What you have to do:
According to the passage on librarians, what could school librarians who have certain books on their shelves be charged with under the bill that the state legislature is seriously considering?

##### Provided passage #####

And now, when one of those visits to a library is done, I sit down over coffee with these librarians who meant everything to a scrawny kid from six blocks away along Jerusalem Avenue, crossing carefully at the light on Fourth Street, and who saved books for me and who asked me what I thought because it mattered, really and truly mattered to them, what I thought. Now they have some of my books on their shelves and sometimes I can hardly believe they’ve done this for me until I remember that librarians have always done things for me, and you know what we talk about after the visit?
Being afraid.
Anger is rarely productive, so I try not to be angry about this, but the librarians who did so much for me are now the librarians who are afraid.
I am recently back from library visits in a state where the legislature is seriously considering a bill that allows school librarians who have certain books on their shelves to be charged with a felony.
No kidding.
In many communities, the librarians who meant everything to me are now suspected and investigated. Having certain books on their shelves means not that they are bringing the best writing to kids, or offering books with characters who might look like you and be like you, or sharing with you our nation’s authentic history, or gifting you with new ideas and insights that you may never have encountered. No. It means that librarians are indoctrinating, grooming, and offering pornography. These librarians supposedly have an agenda now, and their community is being told that that agenda is pernicious and vile and it needs to be shut down.
Librarians, they say, are the enemy.

##### Input data #####

compound	symmetry	theory	formation energy [eV/atom]
PdPt9In2	P4/mmm	DFT-r2SCAN	-0.29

#####

Finished exercise:
A felony.